Rustomjee Business School, promoted by realtor Boman Irani, stands tall on S V Road in Mumbai's Dahisar area. Just a year ago, it was the site of an equally impressive Mega Mart promoted by Vishal Retail.
Vishal, which opened the 21,000 sq ft store in 2007, closed it a year ago to stem losses. But, the 30 other stores that Vishal closed in Mumbai and the National Capital Region in the last year have not been so lucky -- they present a sad picture of deserted buildings, empty shelves and closed shutters. The company's losses mounted to Rs 120 crore in the third quarter ended December 2009.
Several other mid-size retailers who had big dreams have the same story to share. When the Mumbai-based Wadhawan group announced its food and grocery retail foray with Spinach neighbourhood stores in early 2006, the group had ambitious plans to set up 1,500 stores at an investment of Rs 1,500 crore by 2012 and break-even by 2009.
Today, the group has only 140 stores after closing 60-odd in the last 18 months. The group is now expecting to break-even by financial year 2011. But nobody knows how. What has gained momentum, however, is the exit of key people, that started with its first CEO.
The chief marketing officer and chief financial officer have also left and sources say they are a part of the 550 to 600 staffers who have quit in the last one-and-a-half years.
The big boys of India's organised retail, Kishore Biyani's Pantaloon, Mukesh Ambani's Reliance Retail, Aditya Birla Retail, RPG's Spencer's and Raheja's Shopper's Stop are shrugging off the slowdown and marching ahead, but it's the mid-level retailers such as Wadhawan, Subhiksha, Vishal Retail, Foodland Fresh, and others have taken a body blow.
Foodland Fresh, a Mumbai-based retail chain, closed all its 43 stores last year and Subhiksha and Vishal have gone in for corporate debt restructuring.
Experts say one reason the mid-sizers are struggling today is that they were in too much of a hurry to catch up with the big boys.
"They went into too many catchments too early. In the supermarkets business, you have to penetrate one market at a time and grow. Logistics and supply chain work when you are focussed,'' says a former chief executive of a Mumbai-based retail chain.
The over-leveraged expansion led to more problems. Vishal Retail President Ambeek Khemka told Business Standard in an earlier interview that "the only mistake we made was to grow our business through short term debt. The thinking was once we expand, have the top line, we could hit the capital markets again to fund expansion and retire short-term debt or convert it into long-term debt.''
Khemka quit Vishal recently.
Adds Hemant Kalbag of AT Kearney, an international business consultant: "When you open a store, it takes some time to become profitable, if you open 10 more stores without waiting for the first to become profitable, the losses multiply in that magnitude.''
And retailers did exactly that to increase valuations and raise funds. While operations at Subhiksha's 1,600 stores came to a standstill in early 2009 after the retailer ran out of cash and its debt mounted, Vishal could not service its Rs 735 crore debt taken for nation-wide expansion. Both the retailers are struggling hard to raise fresh funds.

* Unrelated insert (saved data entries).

Relaxed structures from a DFT study of these cases:
- tricarbonyl(trimethylenemethane)ruthenium adsorbed on a full inhibitor layer of pyridine (bound by pyridine + H* → C5H6N*; 1.4 per nm²) on amorphous TiO2 with 4.1 OH per nm²
- the reaction O-H* + Ru(tmm)(CO)3 → O-Ru(CO)3(tmm·H)* (Ru(tmm)(CO)3 = tricarbonyl(trimethylenemethane)ruthenium) at a full inhibitor layer of pyridine (bound by pyridine + H* → C5H6N*; 1.4 per nm²) on amorphous TiO2 with 4.1 OH per nm²
- the reaction Ru(tmm)(CO)3 → Ru(tmm)(CO)2* + CO (Ru(tmm)(CO)3 = tricarbonyl(trimethylenemethane)ruthenium) at a full inhibitor layer of pyridine (bound by pyridine + H* → C5H6N*; 1.4 per nm²) on amorphous TiO2 with 4.1 OH per nm²
- the reaction [C5H6N]* + Ru(tmm)(CO)3 → [C5H6N]Ru(tmm)(CO)2* + CO (Ru(tmm)(CO)3 = tricarbonyl(trimethylenemethane)ruthenium) at a full inhibitor layer of pyridine (bound by pyridine + H* → C5H6N*; 1.4 per nm²) on amorphous TiO2 with 4.1 OH per nm²
- tricarbonyl(trimethylenemethane)ruthenium adsorbed on a full inhibitor layer of pyridine (bound by pyridine + H* → C5H6N*; 1.4 per nm²), less one molecule per cell, on amorphous TiO2 with 4.1 OH per nm²
- the reaction O-H* + Ru(tmm)(CO)3 → O-Ru(CO)3(tmm·H)* (Ru(tmm)(CO)3 = tricarbonyl(trimethylenemethane)ruthenium) at a full inhibitor layer of pyridine (bound by pyridine + H* → C5H6N*; 1.4 per nm²), less one molecule per cell, on amorphous TiO2 with 4.1 OH per nm²
- the reaction Ru(tmm)(CO)3 → Ru(tmm)(CO)2* + CO (Ru(tmm)(CO)3 = tricarbonyl(trimethylenemethane)ruthenium) at a full inhibitor layer of pyridine (bound by pyridine + H* → C5H6N*; 1.4 per nm²), less one molecule per cell, on amorphous TiO2 with 4.1 OH per nm²
- the reaction [C5H6N]* + Ru(tmm)(CO)3 → [C5H6N]Ru(tmm)(CO)2* + CO (Ru(tmm)(CO)3 = tricarbonyl(trimethylenemethane)ruthenium) at a full inhibitor layer of pyridine (bound by pyridine + H* → C5H6N*; 1.4 per nm²), less one molecule per cell, on amorphous TiO2 with 4.1 OH per nm²

They can include metastable forms and reference structures, such as a clean host or a free molecule. Learned potentials proposed many of the starting structures, and made any amorphous part.

A slab (C12H17NO78RuTi36), relaxed in r2SCAN+rVV10 with the first 47 atoms held:
145
Lattice="13 0 0 -6.5 11.2583 0 0 0 30" pbc="T T F"
O 7.145 3.862 6
O -3.152 5.491 6.403
O 4.19 3.112 6.476
O 3.922 0.177 6.751
Ti 8.773 4.061 6.781
O -2.293 8.465 6.923
O 9.6 2.466 7.042
Ti 5.65 3.967 7.07
Ti -2.344 6.75 7.475
Ti 3.905 1.723 7.724
O 5.365 5.664 7.66
Ti -2.189 10.043 7.885
O -0.652 6.258 7.987
Ti 9.406 1.253 8.396
O 8.118 4.448 8.43
O 4.618 8.38 8.356
O 4.009 11.092 8.418
O 5.609 2.754 8.466
O 7.615 0.843 8.588
O 2.293 1.978 8.579
O -0.467 9.516 8.633
O -3.709 9.711 8.83
Ti 5.281 6.845 9.042
O 4.681 0.531 9.054
O -3.212 6.684 9.059
O 7.301 7.459 9.077
O 1.489 4.777 9.332
O 6.505 10.214 9.357
Ti 4.756 9.804 9.48
Ti 6.247 1.338 9.596
Ti 8.244 5.801 9.605
Ti 0.101 5.889 9.558
Ti -5.105 9.102 9.731
O 9.809 2.031 9.945
O 3.756 6.204 9.909
Ti 1.299 1.832 10.098
Ti 0.307 9.35 10.187
O 2.165 9.78 10.227
O -0.526 1.768 10.281
O 6.402 5.481 10.282
O 0.693 7.411 10.531
Ti 2.87 4.807 10.566
O -1.097 5.112 10.661
O 4.293 3.589 10.766
O 5.373 8.192 10.752
O -0.17 11.157 10.923
O 1.778 0.325 10.963
O 6.78 2.572 11.07
Ti 10.992 1.432 11.207
O 8.89 5.046 11.159
O 1.806 3.077 11.349
O -1.378 8.984 11.303
O 4.387 10.727 11.273
Ti 5.809 4.259 11.442
O -4.392 8.742 11.425
Ti -2.46 4.955 11.83
Ti 2.675 10.139 11.964
O 10.676 3.069 12.14
O 1.956 5.513 12.102
O 8.761 0.726 12.151
Ti 1.512 7.298 12.289
Ti -2.853 8.578 12.334
O 4.686 5.578 12.373
Ti 5.08 7.501 12.366
O 3.125 8.117 12.353
O 0.932 9.347 12.429
O -2.45 6.773 12.524
Ti -0.737 10.404 12.635
Ti 2.153 0.089 12.726
Ti 7.452 1.849 12.678
O -2.699 10.601 12.749
O 6.814 6.962 12.966
O 11.912 1.237 13.078
Ti 1.86 3.395 13.213
O 6.345 3.88 13.314
O 6.257 0.748 13.471
O 5.452 8.917 13.527
O 2.129 1.644 13.613
O -5.571 10.317 13.58
O -2.217 4.758 13.774
O 0.47 6.875 13.843
Ti -1.452 2.994 13.871
H 0.203 5.943 13.921
Ti 5.437 10.814 13.936
O 0.264 3.695 13.98
Ti 7.302 8.335 14.001
O -1.133 9.2 14.042
O 3.457 10.473 13.977
O 8.392 2.596 14.132
O -3.775 8.19 14.067
O 3.241 4.02 14.229
Ti 4.779 4.934 14.192
Ti -2.943 6.423 14.419
O 4.374 6.651 14.689
H 7.125 0.37 14.969
O 8.506 5.602 15.012
Ti 7.491 4.136 15.055
Ti -0.327 8.216 15.31
O 1.4 8.895 15.314
O 10.793 2.477 15.4
O -1.67 6.842 15.545
O 7.863 0.348 15.607
Ti 2.717 10.059 15.596
O 5.765 11.118 15.563
O 5.853 4.58 15.692
O 6.786 8.045 15.706
Ti 9.082 1.877 15.8
H -3.868 9.855 15.922
H -1.64 10.935 15.905
Ti 5.037 7.589 16.12
C 3.988 0.262 16.154
C -3.732 10.9 16.17
H -5.831 11.237 16.199
O 3.944 8.968 16.424
N 1.641 0.335 16.501
C 4.077 1.62 16.478
H 5.035 2.127 16.466
O 8.165 3.19 16.546
H 10.862 0.328 16.708
O 9.886 0.358 16.776
C 1.705 1.661 16.794
H 0.753 2.173 16.831
C 2.936 2.319 16.802
O 0.986 6.409 16.755
O -0.789 8.98 16.913
H 2.96 3.373 17.038
C 1.534 5.499 17.13
H -1.5 8.6 17.436
H 5.408 5.672 17.46
O 4.987 6.537 17.586
H 7.764 8.88 17.823
H 5.6 10.141 17.792
C -5.068 9.273 18.821
C 5.823 10.481 18.796
Ru 1.321 0.274 18.964
H 5.013 10.97 19.324
H -4.245 8.844 19.379
C 3.124 0.556 19.468
C 0.659 1.956 19.535
C 6.828 9.809 19.543
O 4.203 0.678 19.839
O 0.226 2.924 19.974
C -5.785 10.506 20.746
H -4.957 10.12 21.329
H 6.45 11.027 21.31

A slab (C11H17NO77RuTi36), relaxed in r2SCAN+rVV10 with the first 47 atoms held:
143
Lattice="13 0 0 -6.5 11.2583 0 0 0 30" pbc="T T F"
O 7.145 3.862 6
O -3.152 5.491 6.403
O 4.19 3.112 6.476
O 3.922 0.177 6.751
Ti 8.773 4.061 6.781
O -2.293 8.465 6.923
O 9.6 2.466 7.042
Ti 5.65 3.967 7.07
Ti -2.344 6.75 7.475
Ti 3.905 1.723 7.724
O 5.365 5.664 7.66
Ti -2.189 10.043 7.885
O -0.652 6.258 7.987
Ti 9.406 1.253 8.396
O 8.118 4.448 8.43
O 4.618 8.38 8.356
O 4.009 11.092 8.418
O 5.609 2.754 8.466
O 7.615 0.843 8.588
O 2.293 1.978 8.579
O -0.467 9.516 8.633
O -3.709 9.711 8.83
Ti 5.281 6.845 9.042
O 4.681 0.531 9.054
O -3.212 6.684 9.059
O 7.301 7.459 9.077
O 1.489 4.777 9.332
O 6.505 10.214 9.357
Ti 4.756 9.804 9.48
Ti 6.247 1.338 9.596
Ti 8.244 5.801 9.605
Ti 0.101 5.889 9.558
Ti -5.105 9.102 9.731
O 9.809 2.031 9.945
O 3.756 6.204 9.909
Ti 1.299 1.832 10.098
Ti 0.307 9.35 10.187
O 2.165 9.78 10.227
O -0.526 1.768 10.281
O 6.402 5.481 10.282
O 0.693 7.411 10.531
Ti 2.87 4.807 10.566
O -1.097 5.112 10.661
O 4.293 3.589 10.766
O 5.373 8.192 10.752
O -0.17 11.157 10.923
O 1.778 0.325 10.963
O 6.782 2.571 11.066
Ti 10.991 1.43 11.207
O 8.893 5.049 11.159
O 1.806 3.077 11.348
O -1.378 8.986 11.303
O 4.386 10.726 11.274
Ti 5.811 4.258 11.44
O -4.391 8.741 11.427
Ti -2.458 4.955 11.833
Ti 2.672 10.138 11.967
O 10.679 3.069 12.14
O 1.955 5.512 12.105
O 8.762 0.727 12.153
Ti 1.51 7.298 12.295
Ti -2.851 8.579 12.335
O 4.69 5.575 12.372
Ti 5.083 7.498 12.365
O 3.123 8.113 12.354
O 0.931 9.352 12.436
O -2.443 6.773 12.531
Ti -0.742 10.418 12.626
Ti 2.147 0.091 12.727
Ti 7.456 1.856 12.677
O -2.702 10.608 12.741
O 6.82 6.963 12.963
O 11.903 1.229 13.081
Ti 1.861 3.398 13.212
O 6.359 3.88 13.309
O 6.256 0.759 13.466
O 5.454 8.914 13.523
O 2.125 1.646 13.613
O -5.572 10.318 13.586
O -2.217 4.755 13.779
Ti -1.453 2.989 13.873
O 0.48 6.894 13.862
Ti 5.424 10.805 13.937
O 0.263 3.685 13.976
H 0.212 5.964 13.952
Ti 7.309 8.336 13.998
O -1.145 9.219 14.032
O 3.444 10.453 13.983
O 8.401 2.593 14.133
O -3.767 8.189 14.072
O 3.256 4.012 14.218
Ti 4.79 4.93 14.19
Ti -2.929 6.423 14.426
O 4.392 6.645 14.69
H 7.127 0.37 14.958
O 8.52 5.603 15.018
Ti 7.506 4.134 15.055
Ti -0.358 8.251 15.314
O 10.796 2.463 15.404
O 1.39 8.86 15.39
O -1.64 6.836 15.547
O 7.863 0.339 15.597
Ti 2.712 10.04 15.611
O 5.751 11.101 15.567
O 5.867 4.572 15.69
O 6.794 8.045 15.7
Ti 9.084 1.865 15.801
H -3.797 9.936 15.941
H -1.637 11.153 15.976
Ti 5.05 7.581 16.125
C 3.95 0.424 16.206
C -3.73 10.985 16.197
H -5.853 11.204 16.199
O 3.956 8.963 16.423
N 1.599 0.347 16.515
C 3.944 1.786 16.528
H 4.867 2.354 16.526
O 8.174 3.183 16.546
H 10.852 0.306 16.725
O 9.876 0.34 16.783
C 1.571 1.673 16.813
H 0.584 2.116 16.847
C 2.753 2.411 16.834
O -0.863 9.023 16.898
H 2.71 3.466 17.066
H -1.564 8.638 17.431
H 5.465 5.677 17.473
O 5.039 6.539 17.596
H 7.753 8.867 17.793
H 5.567 10.093 17.802
C -5.079 9.244 18.797
C 5.792 10.418 18.81
Ru 1.269 0.238 18.981
H -4.246 8.817 19.342
H 4.978 10.88 19.354
C 3.071 0.55 19.474
C 6.814 9.746 19.536
C 0.58 1.894 19.596
O 4.15 0.686 19.842
O 0.136 2.845 20.06
C -5.8 10.426 20.75
H -4.96 10.043 21.316
H 6.432 10.922 21.331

Others also were in a tearing hurry. After starting the Spinach brand of neighbourhood stores, Wadhawan acquired Sabka Bazaar and the Home Store chain in NCR, S Mart in Bangalore, direct-to-home venture Sangam from Hindustan Unilever, and took over the management of Maratha Co-operative in Maharashtra.
"Even bigger guys expanded all over the country, but they have deep pockets to sustain losses, while a Vishal or Subhiksha don't,'' says Anand Raghuraman, partner and director at Boston Consulting Group.
Though Subhiksha tried to open a couple of stores on a franchisee basis in Chennai recently, the discount retailer is in the middle of petitions filed by its investors such as Azim Premji's Zash Investments and ICICI Venture and its lenders. Vishal's promoters are fighting with bankers over the issue of ceding management control even as successive joint lender meetings between the Corporate Debt Restructuring cell and its bankers remain inconclusive.
"Retail has become very expensive for new players given the high cost of real estate, people and operations. Anyone who enters retailing should be prepared to sustain losses for a long time. Unless you have cash cows in the group, you cannot do it,'' says a senior executive in Aditya Birla Group who did not want to be identified.
According to retail consultants, high costs including rents dented the profitability of smaller retailers. "The top four or five retailers were paying 7 to 9 percent of their sales as rent but smaller players were paying much more than that. As a result, their losses were higher,'' says Ramesh Srinivas, head, consumer markets advisory services at KPMG.However, not all is lost for mid-level retailers. Arvind Singhal, chairman of Technopak Advisors said it would be wrong to write them off. "Even the bigger ones are facing a lot of problems and we can see a lot of examples of mid-level retailers who are doing well,'' says Singhal. He cites the examples of Croma, The Mobile Store, Trent, Tanishq to justify his argument.